The multi-tier decision-making process is also beneficial from the revenue perspective. It is a fact that there is a strong lobby that shrieks and alleges tax terrorism at the drop of a hat. Such a procedural safeguard is expected to instil confidence among the assessing officers for scrutinising the arrangements.

Now, whether GAAR can compel cleaner business practices is yet to be seen, but it will certainly influence the internal functioning of companies. For instance, in-house legal and taxation departments would have to work in tandem to avoid communication gaps while creating any arrangement. They would also have to exercise due caution in internal corporate communication via e-mails, telephone calls, etc, because these records can be used as adverse evidence against the company.

Since the burden would lie on the assessee to establish commercial substance in the transaction, a proper chain of documents would have to be maintained to rebut the presumption of an IAA invoked by the revenue department.

Concerns Remain

The present scheme of GAAR addresses most of the concerns raised by the industry, yet the anxiety in its implementation is apparent. The Indian text of the GAAR provisions is broadly worded and has a much wider scope of applicability as compared to other jurisdictions. Further, there are concerns such as the interplay between GAAR and DTAAs, the thin line of difference between tax planning and tax avoidance, the co-existence of GAAR and SAAR, the scope of conflicting interpretation over IAAs, the functioning of the approving panel, etc.

The past experience of aggressive application of transfer pricing provisions by the taxman shows a rising graph of litigation.

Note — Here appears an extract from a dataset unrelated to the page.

barrier was calculated, nor any decomposition of the ligands, and each gas is the one written molecule, though some would condense or form larger ones."], "values": [{"quantity": "energy to take up the last ligand", "definition": "[the surface with 1 CO on its Zn atom] + CO → [the surface with 2 CO on its Zn atom]", "eV": {"r²SCAN+rVV10": 0.9, "HSE06-D3(BJ)": 0.94, "rev-vdW-DF2": 0.75, "RPBE": 0.84, "ωB97M-V": 1.01, "r²SCAN+rVV10 on a finer k-mesh": 0.9}, "agreement": "The 4 methods with dispersion agree on the sign, and span 0.26 eV, or 29% of r²SCAN+rVV10's value. RPBE, without dispersion, has the same sign as r²SCAN+rVV10."}, {"quantity": "energy for the atom to leave with its ligands", "definition": "[the surface with 2 CO on its Zn atom] → [the surface without its Zn atom and 2 F] + ZnF₂(CO)₂", "eV": {"r²SCAN+rVV10": 3.22, "HSE06-D3(BJ)": 2.78, "rev-vdW-DF2": 2.52, "RPBE": 1.02, "ωB97M-V": 3.05, "r²SCAN+rVV10 on a finer k-mesh": 3.22}, "agreement": "The 4 methods with dispersion agree on the sign, and span 0.70 eV, or 22% of r²SCAN+rVV10's value. RPBE, without dispersion, has the same sign as r²SCAN+rVV10."}, {"quantity": "energy for the atom to leave as its plain halide", "definition": "[the starting surface] → [the surface without its Zn atom and 2 F] + ZnF₂", "eV": {"r²SCAN+rVV10": 4.03, "HSE06-D3(BJ)": 3.59, "rev-vdW-DF2": 3.09, "RPBE": 1.83, "ωB97M-V": 3.85, "r²SCAN+rVV10 on a finer k-mesh": 4.03}, "agreement": "The 4 methods with dispersion agree on the sign, and span 0.94 eV, or 23% of r²SCAN+rVV10's value. RPBE, without dispersion, has the same sign as r²SCAN+rVV10."}, {"quantity": "energy of the whole removal from this site", "definition": "[the starting surface] + 2 CO → [the surface without its Zn atom and 2 F] + ZnF₂(CO)₂", "eV": {"r²SCAN+rVV10": 3.44, "HSE06-D3(BJ)": 3.16, "rev-vdW-DF2": 2.71, "RPBE": 1.7, "ωB97M-V": 3.49, "r²SCAN+rVV10 on a finer k-mesh": 3.44}, "agreement": "The 4 methods with dispersion agree on the sign, and span 0.78 eV, or 23% of r²SCAN+rVV10's value. RPBE, without dispersion, has the same sign as r²SCAN+rVV10."}, {"quantity": "energy of the vacancy's healing", "definition": "[the surface without its Zn atom and 2 F] → [the surface without its Zn atom and 2 F, with its other metal atoms free to change sites]", "eV": {"r²SCAN+rVV10": -0.69, "HSE06-D3(BJ)": -0.65, "rev-vdW-DF2": -0.64, "RPBE": -0.57, "ωB97M-V": -0.68, "r²SCAN+rVV10 on a finer k-mesh": -0.69}, "agreement": "The 4 methods with dispersion agree on the sign, and span 0.05 eV, or 7% of r²SCAN+rVV10's value. RPBE, without dispersion, has the same sign as r²SCAN+rVV10."}, {"quantity": "energy of the whole removal from the bulk crystal", "definition": "[one Zn atom's share of the bulk crystal] + 2 CO → ZnF₂(CO)₂", "eV": {"r²SCAN+rVV10": 2.27, "HSE06-D3(BJ)": 2.15, "rev-vdW-DF2": 1.79, "RPBE": 1.15, "ωB97M-V": 2.37}, "agreement": "The 4 methods with dispersion agree on the sign, and span 0.58 eV, or 26% of r²SCAN+rVV10's value. RPBE, without dispersion, has the same sign as r²SCAN+rVV10."}], "notes": ["In the search for the surface with 2 CO on its Zn atom, the learned potential met a form 1.42 eV below its own lowest, in which a ligand was no longer bonded to the reacting atom, and which DFT didn't calculate. That form was passed over, so the state may be metastable.", "The energies of leaving and removal are to the vacancy at the atom's own site. Adding the energy of healing gives them once its neighbours have moved."], "states": {"about": "All of these are r²SCAN+rVV10's, unless a key names another method. An atom's number is its place in the cell, and a bonded neighbour is any atom within about 1.3 times the sum of the covalent radii. A slab's gap and edges are those of the whole thin slab at its k-points, surface states and underside included, so they aren't the material's own. Where a molecule has no bound empty level, its LUMO is a state of its box. The dipole is the whole cell's, and is positive where its positive end is on top. Numbers differ from state to state. Positions are those of the reacting atom, its ligands and their bonded neighbours, or of the atoms around a vacancy, with the vacuum along +z.", "each": [{"state": "the starting surface", "formula": "Zn₄₈F₉₆", "bonded_neighbours_Å": {"Zn43": "F87 1.96,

Also, huge pressure on the taxman to augment the revenue collection often results in inappropriate use of discretionary powers. We need to factor in this ground situation to ensure GAAR does not end up choking efficient tax planning.

GAAR will require walking a tight rope to strike a balance between conflicting interests, like revenue collection and taxation planning, but this should not deter us from taking a progressive step. If our neighbour, Nepal, can have GAAR implemented since 2001, India is in a better position to develop balanced GAAR jurisprudence. Moreover, all nations are up in arms against tax avoidance.

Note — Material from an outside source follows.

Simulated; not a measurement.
{"formula": "Hf3Ge2", "space_group": "P4/mbm", "property": "electron–phonon coupling and superconductivity", "method": {"name": "Harmonic phonons and their coupling to the electrons by linear response in PBEsol, with spin–orbit coupling, and then the isotropic Eliashberg equations, with an assumed μ* of 0.13, the conventional value (arXiv:cond-mat/9604124), which we take at the phonons' root mean square energy", "program": "dft", "known_error": "In our tests on 11 heavy superconductors it gave 0.4 to 3.4 times the measured transition temperatures, and typically 0.8 times."}, "notes": ["The mesh of phonons stands for a supercell 12 Å wide. The electrons' smearing of 0.4 eV, with which the phonons were calculated, can hide a weak charge-density wave. For the sums over the Fermi surface, the phonons and their coupling were interpolated onto a much denser mesh.", "A transition temperature of zero means that none was found down to 0.1 K.", "Our own script gets the gap at 0 K, which is Δ and not 2Δ, from the isotropic transition by Mitrović's fit, the coherence length from that gap, and the penetration depth from λ and the plasma energy, as means over directions for a crystal without defects.", "It's in PBEsol since we don't run r²SCAN's linear response with spin–orbit coupling."], "caution": "Some of these results are doubtful; see the notes after them.", "values": {"electron_phonon_coupling_lambda": 0.39, "lambda_by_the_element_that_moves": {"Hf": 0.3, "Ge": 0.1}, "three_lowest_branches_share_of_lambda_percent": 25, "most_strongly_coupled_share_of_the_zone_that_gives_half_of_lambda_percent": 43, "superconducting_temperature_K": 0.23, "superconducting_temperature_at_other_mu_star_K": {"0.10": 0.56, "0.16": 0}, "superconducting_temperature_anisotropic_K": 0.33, "superconducting_temperature_by_mcmillans_formula_K": 0.26, "superconducting_temperature_by_allen_and_dynes_formula_K": 0.27, "superconducting_gap_meV": 0.035, "london_penetration_depth_nm": 68, "coherence_length_nm": 1500, "sommerfeld_coefficient_with_phonon_enhancement_mJ_per_K2_per_mol_of_formula_units": 12, "states_of_both_spins_at_fermi_level_per_eV_per_atom": 0.71, "plasma_energy_eV": 3.4, "root_mean_square_fermi_speed_1e6_m_per_s": 0.34, "coupling_weighted_logarithmic_mean_phonon_energy_meV": 14, "coupling_weighted_root_mean_square_phonon_energy_meV": 16, "lambda_times_mean_square_phonon_energy_meV2": 110, "phonon_energy_below_which_half_of_lambda_lies_meV": 14, "highest_phonon_energy_meV": 31}, "structure": {"cell": {"a": 7.115, "c": 3.703}, "sites": [["Hf", "2a", 0, 0, 0], ["Hf", "4h", 0.1698, 0.6698, 0.5], ["Ge", "4g", 0.3692, 0.8692, 0]], "relaxed_in": "r²SCAN", "starting_structure": "a calculated one from the Materials Project"}, "ground_state": {"method": "r²SCAN", "program": "dft", "energy_above_hull_meV_per_atom": 0, "magnetic_order": "none"}, "notes_on_the_results": {"notes": ["The values aren't for the structure given, but for the one to which it relaxes again in PBEsol without spin–orbit coupling, where its volume is 2.3% smaller.", "The anisotropic transition temperature is from equations that let the gap vary over the Fermi surface, and follow the density of states away from the Fermi level. At a quarter of that temperature, the middle 90% of the states at the Fermi level have gaps of 0.024 to 0.065 meV, a spread of 88% of their mean. With a transition under 1 K, that spread is unsure, and isn't among the values.", "With an eighth of the points on the mesh for the Fermi surface, λ comes out within 1%, and the transition within 0.1 K. The full mesh's density of states is within 3% of the converged one. The phonons' own mesh wasn't refined. At q = (0.5, 0, 0) and q = (0.5, 0, 0.5) in the reciprocal axes of the cell that is given, where a distortion would double the primitive cell, the phonons are merely interpolated, so an instability there could be missed."]}, "run_times": {"this_property": ["PBEsol single point, 2 runs (10 atoms): 10 s (48 k-points) and 21 s (450 k-points) on 4 vCPUs (AMD EPYC).", "PBEsol relaxation (10 atoms, 192 k-points, 6 steps): 27 s on 4 vCPUs (AMD EPYC).", "PBEsol+SOC DFPT electron–phonon coupling with its ground state, Boltzmann resistivity and Eliashberg equations (10 atoms, 216 k-points, 8-point q-mesh, 4,096-point fine k- and q-mesh): 3.9 h on 60 vCPUs (Intel Xeon).", "Together these used 235 vCPU-hours."]}}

As far as the application of GAAR to DTAAs is concerned, it must be noted that the principal purpose test, which is more stringent than GAAR, is soon to be incorporated in DTAAs through the execution of “multilateral instruments” under the BEPS project. Under the principal purpose test, treaty benefits can be negated if the main or even one of the purposes is tax benefit, as opposed to GAAR where the main purpose has to be tax benefit.

It would be naive to assume that GAAR can wipe out tax avoidance from tax lexicon, but the time is propitious for it to come into operation.